This luxurious risotto will match beautifully with any Italian feast. Arborio rice is cooked in chicken broth, then mixed with two kinds of cheese for a sensational side dish.
INGREDIENTS (for 6 servings):
- 1 1/2 cups sliced fresh mushrooms
- 1/2 cup diced carrots
- 1/2 cup chopped onion
- 2 cloves garlic, minced
- 2 tablespoons olive oil
- 1 cup Arborio rice
- 3 cups water
- 1 tablespoon HERB-OX® Chicken Flavored Bouillon Granules
- 1/2 cup sherry or white cooking wine
- 1 cup shredded Fontina cheese
- 1/4 cup grated Parmesan cheese
- Chopped fresh parsley, for garnish, if desired
- Diced fresh tomato
In large saucepan, saute mushrooms, onion, carrot and garlic in hot oil until onion is tender. Add uncooked rice.
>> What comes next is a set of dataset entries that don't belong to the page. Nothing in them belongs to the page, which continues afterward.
Neural-network predictions for materials that may not exist (not simulated directly).

Calculations on a-Al0.8Nb0.2O1.7 on top of 4H-SiC with ML-r2SCAN with hybrid band edges (remark: a learned potential made the glass; this method failed a lab check) yield a conduction band offset Ec(Al0.8Nb0.2O1.7) − Ec(4H-SiC) of 0.44 eV.

With ML-r2SCAN with hybrid band edges, we obtain for a-GeO on top of Si3Ge (remark: a learned potential made the glass; this method failed a lab check) a conduction band offset Ec(GeO) − Ec(Si3Ge) of 1.33 eV.

Calculations on a-Nd2Zn2O5 on top of 4H-SiC with ML-r2SCAN with hybrid band edges (remark: a learned potential made the glass; this method failed a lab check; 4f levels left out) yield a conduction band offset Ec(Nd2Zn2O5) − Ec(4H-SiC) of -0.83 eV.

Calculations on a-Hf0.8Al0.2O1.9 on top of InAlAs2 with ML-r2SCAN with hybrid band edges (remark: a learned potential made the glass; this method failed a lab check) yield a conduction band offset Ec(Hf0.8Al0.2O1.9) − Ec(InAlAs2) of 1.93 eV.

# Neural-network predictions

- (110) In4Cd4Pd4IrLi3 surface (Fm-3m, no. 225): an ML model of the study of adsorption in HSE06 (starting from r2SCAN's structures) adsorption energy E_ads of F at the HSE06 level -0.91 eV
- Al0.0625Ga0.9375As0.3125P0.6875/Al0.375Ga0.625As0.625P0.375 heterostructure, pseudomorphic on GaAs(001): ML-HSE06 + SOC (remark: this method failed a lab check) Ev(first layer) - Ev(second layer) 0.11 eV
- BiTiGaO5 (Pbam), (061) surface: ML-r2SCAN+U ionization energy 6.47 eV
- Be2GeS4 (Pnma): ML-r2SCAN, quasi-harmonic to first order r2SCAN-calculated average linear thermal expansivity at T = 300 K 8.1 ppm/K
- glassy Ge0.14Te0.35Se0.51: ML-r2SCAN+rVV10 (remark: a learned potential made the glass) ρ 4.83 g/cc
- Co2NiOs (Cmcm), (131) surface: ML-r²SCAN specific surface energy 2.47 J/m²
- Ta2Ni contact on GaN(000-1): ML-r²SCAN interfacial energy 1.00 J/m²
- SrSnO3/SrHfO3 heterostructure, pseudomorphic on KNbO3(001): an ML model of a dielectric-dependent hybrid + SOC (remark: this method failed a lab check) Ev(first layer) - Ev(second layer) -0.25 eV
- Na2CaGe2S4 (C2/m): ML-HSE06 estimated Eg 1.51 eV
- melt-quenched amorphous Fe0.69Ta0.18B0.13: ML-r²SCAN (remark: a learned potential made the glass; the modulus is about 15% above a fully relaxed glass's) elastic modulus 162 GPa
- β-Ga2O3/β-Al0.25Ga1.75O3 on β-In0.5Ga1.5O3(001): an ML model of a dielectric-dependent hybrid + SOC (remark: this method failed a lab check) Ec(second layer) - Ec(first layer) 0.16 eV
- Au3Rb2 (Immm, no. 71): ML-r2SCAN+rVV10 shear modulus μ 16.4 GPa
- Mn3AsON3 (R3m, no. 160): ML-r²SCAN bulk modulus B 85 GPa
- Nb, Rh in dilute solid solution: ML-r²SCAN heat of solution ΔH_sol from the pure element -1.41 eV
- Pt2FeW (P4/mmm, no. 123), neutral vacancy on the Fe sublattice, Fe-rich: ML-r²SCAN ΔEf 1.36 eV
- (11-20) RhZnF6 surface (R-3, no. 148), from the bulk band edges: ML-r²SCAN ionization energy 8.59 eV
- Na4NiFe3P4O16 (P-1, no. 2): ML-HSE06, on the structure from r2SCAN+U optical permittivity ε_opt 2.77
- NiCoMg14O16 (P4/mmm, no. 123): ML-r2SCAN+U valence-band hole effective mass 8.1 m_0
- RhBO3 (P6_3/m, no. 176): ML-r²SCAN bulk modulus B 137 GPa
- PaCe2La4K5Se12 (R3m, no. 160): ML-r2SCAN+rVV10 estimated Eg 0.00 eV
- LiBe5NO2F12 (P1, no. 1): ML-r2SCAN+rVV10 enthalpy of formation -2.89 eV/atom
- glassy Nb0.21Te0.57S0.22: ML-r²SCAN (remark: a learned potential made the glass) DC dielectric constant 24.3
- amorphous SiO2/HfO2 with an oxide layer of 75% La and 25% Mo: ML-r²SCAN (remark: a learned potential made the glass; this method failed a lab check; the HfO2 is largely crystalline) threshold-voltage change (ΔVTH) -0.517 V
- crystalline Ti3Pt on top of HfSiO4, with 7 O/nm² at the interface: ML-r²SCAN (remark: a learned potential made the glass) unrelaxed Wad 2.37 J/m²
Compound	Space group	Method	Optical index n
LiNaSi$_{10}$O$_{21}$	P$\bar{1}$	ML-HSE	1.490
BiSiI$_3$	R3m	ML-r²SCAN, of the electrons alone, at long wavelengths	2.93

Learned estimates of DFT results for known or invented materials (not first-principles results)

- barium palladium gallium arsenide Ba₂Pd₆GaAs (R-3m): ML-DFT-r2SCAN lowest plasma frequency ωp 0.56 eV
- intermetallic YbAuAl₂ (Cmcm): ML-DFT-r2SCAN lowest plasma frequency ωp 3.30 eV
- Hf16FeNi3Ge3Pd (I422): ML-DFT-r2SCAN lowest plasma frequency ωp 1.58 eV
- nickel zinc selenide Ni₃Zn₂Se₂ (R-3m): ML-DFT-r2SCAN lowest plasma frequency ωp 2.56 eV
- titanium lutetium carbide Ti₃LuC₂ (Imma): ML-DFT-r2SCAN lowest plasma frequency ωp 2.29 eV
- intermetallic Mn₉Ga₇ (P4mm): ML-DFT-r2SCAN lowest plasma frequency ωp 1.79 eV
- intermetallic Au₂CoRh (P2₁/m): ML-DFT-r2SCAN lowest plasma frequency ωp 4.02 eV
- intermetallic YZrRu₂ (P4/mmm): ML-DFT-r2SCAN lowest plasma frequency ωp 5.77 eV
- Ga₃Si₂Ir₆Ru₉ (P4/mmm): ML-DFT-r2SCAN lowest plasma frequency ωp 3.34 eV
- gold platinum bismuth antimonide Au₄PtBi₂Sb (I4/mmm): ML-r²SCAN+rVV10 lowest plasma frequency ωp 6.67 eV
- intermetallic Al₃Zn₇Fe₄Pt₈ (I4/mmm): ML-DFT-r2SCAN lowest plasma frequency ωp 3.03 eV
- Cu5GaO4 (P1): ML-DFT-r2SCAN lowest plasma frequency ωp 0.40 eV
- zirconium cobalt antimonide ZrCoSb₂ (P-3m1): ML-DFT-r2SCAN lowest plasma frequency ωp 2.96 eV
- intermetallic La₅Y₅Th₂Pd₈ (P312): ML-DFT-r2SCAN lowest plasma frequency ωp 1.91 eV
- Ta3Sn4 (R-3m): ML-DFT-r2SCAN lowest plasma frequency ωp 2.17 eV
- titanium cobalt boride TiCoB₃ (Cmcm): ML-DFT-r2SCAN lowest plasma frequency ωp 2.16 eV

La2Sc3Al3In3Ir2 (P-62m, #189) by ML-r2SCAN meta-GGA -> elastic stiffness C33 131 GPa
GdMnTeO6 (C2/c, #15) by ML-r²SCAN+U -> elastic stiffness C33 188 GPa
Ti2IrP (P21/m, #11) by ML-r2SCAN meta-GGA -> elastic stiffness C33 280 GPa
Fe3CoGe2Te2Ir2 (P1, #1) by ML-r2SCAN meta-GGA -> elastic stiffness C33 148 GPa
ML-r²SCAN with HSE06's shift gives YZrSiOxNy glass (Y:Zr:Si = 67:19:14, O:N = 94:6) (remark: a learned potential made the glass; this method failed a lab check) an estimated optical band gap (Tauc) of 4.53 eV. ML-r²SCAN+rVV10 predicts that amorphous Sb53As22Te25 (remark: a learned potential made the glass) has an energy of formation from the elements of 0.08 eV per atom. ML-r²SCAN+rVV10 predicts that Rh(001) on MnP-structured NiSi(111) (remark: this method failed a lab check) has a work of separation W_sep of 4.79 J/m^2. ML-r2SCAN gives the IrSc–amorphous Al₂O₃ interface (remark: a learned potential made the glass) a work of separation W_sep without relaxation of 3.18 J/m^2. ML-r²SCAN with HSE06 band edges predicts that Th on In's site in In3GaO6 (space group R-3) (in the growth that favours it most) (remark: further charges may be stable) has a formation energy for EF in the middle of the band gap of -0.90 eV. ML-r2SCAN gives InAu₂PdBa₈ (space group P2/m, no. 10) a plasma energy of 1.69 eV. ML-r²SCAN+rVV10 with HSE06 band edges gives the monoclinic HgCdO₂(111̄)/orthorhombic Ag₂SeO₄(011) interface an Ev(HgCdO₂) - Ev(Ag₂SeO₄) of 0.17 eV. ML-r2SCAN gives Co₅₆Nb₂₆Ta₉Ni₉ amorphous alloy (remark: a learned potential made the glass) a ρ of 9.93 g cm⁻³. ML-r2SCAN gives a-Sb₂₇Sn₁₆Ge₂₅S₃₂ (remark: a learned potential made the glass) a total dielectric constant (electronic + ionic) of 33.1. an ML model of the study of adsorption in HSE06 (starting from r²SCAN's structures) predicts that the (100) surface of LaMg2Ga2 (space group P4/mmm) has a hybrid-DFT (HSE06) adsorption energy for *H of -0.71 eV. ML-r2SCAN gives a neutral missing Br atom (VBr) in Ru₄Fe₄Br₁₃ (space group P2/c, no. 13) (Br-rich growth conditions) an energy of formation of 2.51 eV. ML-r2SCAN predicts that Mn₅CuPo₆ (space group P3̄1m, no. 162) has a compression modulus of 46.1 GPa. ML-HSE06 gives Al on the N site (AlN) in AlCa₃N₃ (space group Pnma, no. 62) (remark: further charges may be stable) an ε(0/-) − Ev of 2.16 eV. ML-r²SCAN+rVV10 gives amorphous 59.3Ta₂O₅–17.7Bi₂O₃–23SiO₂ (mol%) (remark: a learned potential made the glass) a Young's modulus (Y) of 77 GPa. ML-r²SCAN+rVV10 with HSE06 band edges predicts that RuAl(110) on TiO2-ended BaTiO3(001) (cubic perovskite structure) has a ΦBn of 0.11 eV. ML-r²SCAN+rVV10 gives amorphous Ba7Se59Te34 (remark: a learned potential made the glass) an energy of formation from the elements of -0.07 eV per atom. ML-r²SCAN and HSE06 gives BaSiSeS₂ (space group Pc, no. 7) a static dielectric constant κ of 10.5. ML-r²SCAN+rVV10 gives a-Cu₂₉H₄₇Si₂₄ (1.384 g/cc) (remark: a learned potential made the glass) an energy of formation from the elements of 0.09 eV per atom. ML-r2SCAN gives a neutral missing O atom (VO) in bismuth tungstate (space group Pca2₁, no. 29) (O-rich growth conditions) an energy of formation of 3.88 eV. ML-r2SCAN predicts that AgCuLiCs₂F₇ (space group Fm3̄m, no. 225) has a hole eff. mass of 2.33 m0. ML-r²SCAN+U predicts that CoBiSbO₆ (space group P4₂nm, no. 102) (temperature: 300 K) has a lattice thermal conductivity κ_pure of isotopically pure material of 13.2 W/mK. ML-r²SCAN+rVV10 gives amorphous 71SiO₂–18.1Ga₂O₃–11Al₂O₃ (mol%) (remark: a learned potential made the glass) a ρ of 2.94 g cm⁻³. ML-r2SCAN predicts that amorphous 80HfO₂–20ZrO₂ (mol%) (remark: a learned potential made the glass) has a total dielectric constant (electronic + ionic) of 20.3. ML-r²SCAN+rVV10 with HSE06 band edges gives C49 ZrSi₂(001)/cubic BaS(100) (remark: this method failed a lab check) a ΦBn of 0.83 eV.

Estimates from a network trained on simulations for materials that may not exist (not first-principles results)

Compound, Space group, System, Functional, Remark, Result
"P63mc GaN(0001)A on P43212 Cu2S(101), fit 2", -, -, ML-r2SCAN+rVV10 with HSE06 band edges, -, valence-band offset (GaN minus Cu2S) -1.21 eV
AgTlKF6, "C2, #5", -, ML-HSE06, -, estimated band gap 2.87 eV
spinel CdEr2S4, -, "Cd-on-S antisite, in the growth environment that most promotes this defect", ML-r2SCAN with HSE06 band edges, further charges may be stable, ΔH_f (E_F = E_VBM + E_g/2) 0.87 eV
RbTcO3, Pm-3m, -, ML-r²SCAN, -, modulus of rigidity (G) 125 GPa
VRhO4, "Pnc2, #30", "native vanadium interstitial, in the growth environment that most promotes this defect", ML-r2SCAN with HSE06 band edges, further charges may be stable, ΔH_f (E_F = E_VBM + E_g/2) 1.28 eV
Rb2Te3, "I4/mmm, #139", -, ML-HSEsol, -, ε(0) 12.1
amorphous La36Te59S5, -, -, ML-r2SCAN+rVV10, a learned potential made the glass, E 37.3 GPa
Hg2ZrPd2, "Cmmm, #65", -, ML-r²SCAN, -, heat of formation -0.44 eV/atom
Mn2CeSr3O8, "Amm2, #38", -, ML-r2SCAN+U, -, estimated band gap 0.00 eV
amorphous Zn72Ga17Sn11 oxide, -, -, ML-r²SCAN, a learned potential made the glass, static relative permittivity 13.0
Hg3S2Cl2(100) grown on PbTe(100), -, -, ML-r2SCAN+rVV10 with HSE06 band edges, -, valence-band offset (Hg3S2Cl2 minus PbTe) -2.15 eV
Fm-3m NaCl(100) on Cmcm MgTi2O5(110), -, -, ML-r2SCAN+rVV10 with HSE06 band edges, -, valence-band offset (NaCl minus MgTi2O5) -0.28 eV
Ti2Si3Pd14, R3, (11-20) surface, ML-r²SCAN, -, work function φ 4.59 eV
Pa2CBr3(10-1) surface, "C2/m, #12", -, ML-r2SCAN+D4, -, work function φ 3.74 eV
Ca2N contact to monolayer GaSe, -, -, ML-r2SCAN+rVV10 with HSE06 band edges, this method failed a lab check, φ_Bn 0.59 eV
CaFe2Si9B12N2, Pm, "neutral Fe vacancy, Fe-rich", ML-r²SCAN, -, formation energy E_f 2.73 eV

Estimates from a network trained on simulations (not first-principles results):

ML-r2SCAN+rVV10 with HSE06 band edges gives the trigonal TiS2(0001)/tetragonal SnO(001) heterojunction a valence offset (film less substrate) of -0.31 eV.
ML-r2SCAN+rVV10 with HSE06 band edges predicts that the cubic ZnTe(100)/tetragonal CdZnTe2(100) [zincblende (110)] heterojunction has a valence offset (film less substrate) of 0.06 eV.
ML-r2SCAN+rVV10 with HSE06 band edges gives the cubic SrS(100)/orthorhombic GeAsSe(001) heterojunction a valence offset (film less substrate) of 0.64 eV.
ML-r2SCAN+rVV10 with HSE06 band edges gives Pnma CaSnO3(001) on Pnma BaCO3(100) a valence offset (film less substrate) of 0.04 eV.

Within ML-r²SCAN+rVV10, a cubic Cu3TaSe4(110)/tetragonal K2PdCl4(201) junction (remark: this method failed a lab check) is found to have a work of interfacial separation of 0.46 J m-2.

# Values estimated by a neural network for materials that may not exist

With ML-r2SCAN+rVV10, we obtain for americium(III) oxychloride [#150] (for T = 300 K) a lattice thermal conductivity without isotope scattering of 3.6 W m⁻¹ K⁻¹.
With ML-hybrid DFT (HSE06), we obtain for a-Ge53Se47 (remark: a learned potential made the glass) an estimated band gap (tail states excluded) of 1.73 eV.
With ML-DFT (r2SCAN), we obtain for In in Pt at 450 K a grain-boundary segregation free energy ΔG_seg of -0.20 eV.
Calculations on LaTc on a-HfO2, with 4.5 O/nm² at the interface with ML-DFT (r2SCAN) (remark: a learned potential made the glass; this method failed a lab check) yield a Φ_m,eff of 3.34 eV.
With ML-r2SCAN+rVV10, we obtain for a diyttrium carbide (0001)/NbRh3(111) junction, fit 2 (remark: this method failed a lab check) an interface separation energy of 3.62 J m⁻².
Calculations on Sc3Hf6Y2PrO24 [#136] with ML-r2SCAN+U (remark: 4f levels left out) yield an estimated band gap of 1.26 eV.
Calculations on the (0001) surface of In6MoO12 [R-3] with ML-r2SCAN+rVV10 yield an ionisation energy of 7.17 eV.
Calculations on SrBeS2 [Pmc21] with ML-r2SCANh (remark: without LO-TO splitting) yield a highest Γ-point phonon frequency of 632 1/cm.
Calculations on ZnSr3Sb2Se7 [#15] with ML-r2SCAN+rVV10 yield an electron effective mass m* of 0.42 m₀.
With ML-DFT (r2SCAN), we obtain for a-Si0.85B0.15OxNy (N/(N+O) = 0.37) (remark: a learned potential made the glass) an ε_s of 5.12.
With ML-r2SCAN+rVV10, we obtain for Mn3SrSb8 [R-3m] a plasma energy of 2.80 eV.
Calculations on V3Si on BAs(110) with ML-DFT (r2SCAN) yield an interfacial energy per unit area (γ_int) of 1.13 J m⁻².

Cook and stir over medium heat 3-5 minutes or until rice is golden brown. Meanwhile, in another saucepan, heat water, bouillon and cooking wine to a boil. Slowly add 1 cup of the broth to the rice mixture, stirring constantly. Continue to cook and stir over medium heat until liquid is absorbed. Continue to add 1/2 cup of broth at a time to rice mixture, stirring constantly, until all broth has been added, absorbed and the rice mixture is creamy. Add cheeses and stir until well blended. Garnish as desired with fresh parsley and diced tomato.